Western mysticism

From: Simon Hibbs <simonh_hibbs_at_my-deja.com>
Date: Mon, 27 Nov 2000 08:21:56 -0800


From: Peter Larsen <plarsen_at_mail.utexas.edu>

>Simon Hibbs says:
>
>>Some of the quotes on that page are illustrative of what I mean.
>
>># Plotinus was a pantheist of the world-rejecting type. He envisaged God as an
>># impersonal Unity - infinite, eternal, with no spatial location, and (curious,
>># but consistent) without thought, knowledge or movement.
>
> This sounds like the Zzaburi's concept of the Creator as it's been
>described on this list. I suppose Neo-Platonism might serve as a model for
>the way more mystical ideas can get grafted on the mind-oriented worldview
>of the Zzaburi to create schools of sorcery with very different feels.

It's also similar to some Kabbalistic ideas about God - God does not think, He _is_ thought. God does not posess knowledge, but _is_ knowledge. God manifests each of these attributes to such an extent that they are nolonger processes. God encompasses all of these attributes completely and eternaly to the fullest extent that they can be expressed. To say that God thinks X might imply that God does not think Y, which would mean that at that moment, God would be incomplete.

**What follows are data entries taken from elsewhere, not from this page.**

Crystal	Symmetry	Case	Theory	Remark	Result
Li2MnGeSe2S2	C2	(100) surface	ML-r²SCAN	-	ionization energy 5.60 eV
1L PtS2 in contact with Al (111)	-	-	ML-r²SCAN+rVV10	-	unrelaxed work of separation 0.77 J/m²
film of Ti2AlN (0001) [P63/mmc] on Gd3NbO7 (100) [Cmcm]	-	-	ML-r²SCAN+rVV10 with HSE06 band edges	this method failed a lab check; 4f levels left out	electron barrier 0.41 eV
GaF3 (11-20) [R-3c]/AlSb (110) [F-43m] heterojunction	-	-	ML-r²SCAN+rVV10 with HSE06 band edges	-	valence offset (film less substrate) -6.25 eV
formula & method & n-type Schottky barrier [eV] \\
\hline
RuAl(110) on K-ended KMgF3(001) (cubic perovskite structure) & ML-r²SCAN+rVV10 with HSE06 band edges & 4.9 \\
Estimates, from a fitted model

Table. ML-estimated band gap energy [eV].
La3W(BrO2)3, 3.58
MoGe2O5, 2.52
La(BiS2)3, 0.95
Rh2Se3, 0.53
Eu0.1764Ba1.5876H2.529I, 2.41
In0.56Ag3B6.44O12 [P-1], 3.35
RbGeH3, 3.09
K2ZnSiTe4, 1.79
InBZnO4, 3.74
EuMn2AlGaAs4, 0.85
Na2PbGe2O6, 3.69
Fe2WBr2O11, 2.23
In1.88Ga0.12CuSe4, 1.07
RbTi3Ni6ClO14, 2.42
CuY0.05Sb0.95S2, 1.38
K2ZrCl4F2, 4.93
K0.2GePb1.75Cu0.3S4, 1.74
Cs5GeSb3, 0.91
Sr0.8Ba0.2ZnOSe, 3.06
LiIrO2, 2.04
GaPSe, 1.78
Cu2Te2PtSe6, 0.70
Li2Gd2Sb2O9, 4.46
Co0.994Nb0.006O, 2.93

ML estimates for materials that may not exist.

crystal, symmetry, theory, compression modulus [GPa]
Ba7SrSn12O32, "Cm, monoclinic", ML-r2SCAN, 102
Sn2Ti3GeO12, P-1, ML-r2SCAN, 211
CuMnCl4, "I-4, tetragonal", ML-r2SCAN, 12.5
Pd2AuPb, "P4/mmm, tetragonal", ML-r2SCAN, 129
TaGa4Mo7O18, "Pccn, orthorhombic", ML-r2SCAN+U, 169
TaTi2NbC3, "Fm-3m, cubic", ML-r2SCAN, 249
BaNiGa4, "Pmma, orthorhombic", ML-r2SCAN, 57
V3Fe5Si2O16, Pbcn, ML-r2SCAN+U, 167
Formula, Symmetry, System, Functional, Remark, Result
PdScIn3, P3m1, -, ML-r2SCAN+rVV10, -, shear modulus 33.0 GPa
In₂O₃ (100) (Ia3̄)/GeTe (111) (Fm3̄m) stack, -, -, ML-r2SCAN+rVV10 with HSE06 band edges, -, valence offset (film less substrate) -3.27 eV
CeFe4Se, P6/mmm, (11-22) surface, ML-r2SCAN meta-GGA, -, surface energy 1.34 J/m2
(301)-oriented CoFe₈ surface, "I4/mmm, no. 139", -, ML-r2SCAN meta-GGA, -, work function 4.85 eV
"amorphous Ta–B–Zr–Al–O (18.2 at.% Ta, 5.7 at.% B, 4.5 at.% Zr, 3.5 at.% Al and 68.2 at.% O)", -, -, ML-r2SCAN+rVV10, a learned potential made the glass, density 6.19 g/cm³
Co (0001)/YPO₄ (100) (zircon structure), -, -, ML-r2SCAN+rVV10 with HSE06 band edges, -, electron barrier 3.66 eV
CaLaNi₂O₆, "P2₁/m, no. 11", -, ML-r2SCAN+U, -, plasma frequency 2.30 eV
Pmmn Ag3Sn(001) on P3121 Te(10-10), -, -, ML-r2SCAN+rVV10 with HSE06 band edges, this method failed a lab check, electron barrier 0.21 eV
Cu₃Ga₃Se₂Te₄, "C2, no. 5", "point defect V_Ga[0], Ga-rich chemical potentials", ML-r2SCAN+rVV10, -, defect formation energy 1.86 eV
"amorphous Hf–Ta–W–O (16.2 at.% Hf, 7.8 at.% Ta, 6 at.% W and 70 at.% O)", -, -, ML-r2SCAN+rVV10, a learned potential made the glass, formation energy -3.16 eV/atom
C₁₀La₄Y, "Fmmm, no. 69", -, ML-r2SCAN meta-GGA, -, shear modulus 47.8 GPa
BiI₃MnTe, "P3m1, no. 156", point defect Hᵢ, "an ML model of the study of a defect (r2SCAN+rVV10, against HSE06's band edges)", further charges may be stable, "defect's formation energy in mid-gap, under the growth that favours it 1.77 eV"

Surrogate-model predictions for known or invented materials.

We ran ML-r2SCAN+rVV10 with HSE06 band edges on ML Bi2Se3 on a ZrSiSe electrode (remark: this method failed a lab check) and found that its n-type Schottky barrier is -0.4 eV. When ML SnS2 on a TaSe2 electrode is calculated with ML-r2SCAN+rVV10 with HSE06 band edges (remark: this method failed a lab check), the n-type Schottky barrier is 0.7 eV. When ML PtTe2 on a Ti(10-11) electrode is calculated with ML-r2SCAN+rVV10 with HSE06 band edges (remark: this method failed a lab check), the n-type Schottky barrier is 1.2 eV. We ran ML-r2SCAN+rVV10 with HSE06 band edges on monolayer Bi2Te3 on Ir(110) (remark: this method failed a lab check) and found that its n-type Schottky barrier is -0.5 eV.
{"formula": "Fe₁₆Li₁₂SiO₃₂", "sg": "P4̄3m, No. 215", "case": "Li vacancy diffusion, ion charge: 2, path: the easiest", "xc": "ML-HSE06 on a learned potential's paths", "migration energy [eV]": 0.75}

It's hard to reconcile this idea of God with the concept of a personal God. It's also only a small step to think of God as being moraly neutral, beyond good and evil. Throughout most of history, people who subscribed to ideas about God similar to this have been branded as atheists. In fact what we think of as atheism is a very modern phenomenon. Personaly I do not think that Zzaburi are atheists in this modern sense. I think that they subscribe to a 'morphic resonance' style concept of a cosmic principle of conciousness, that exists independently of individual concious beings.

Could someone holding that belief in our world be accurately described as being an atheist? Perhaps.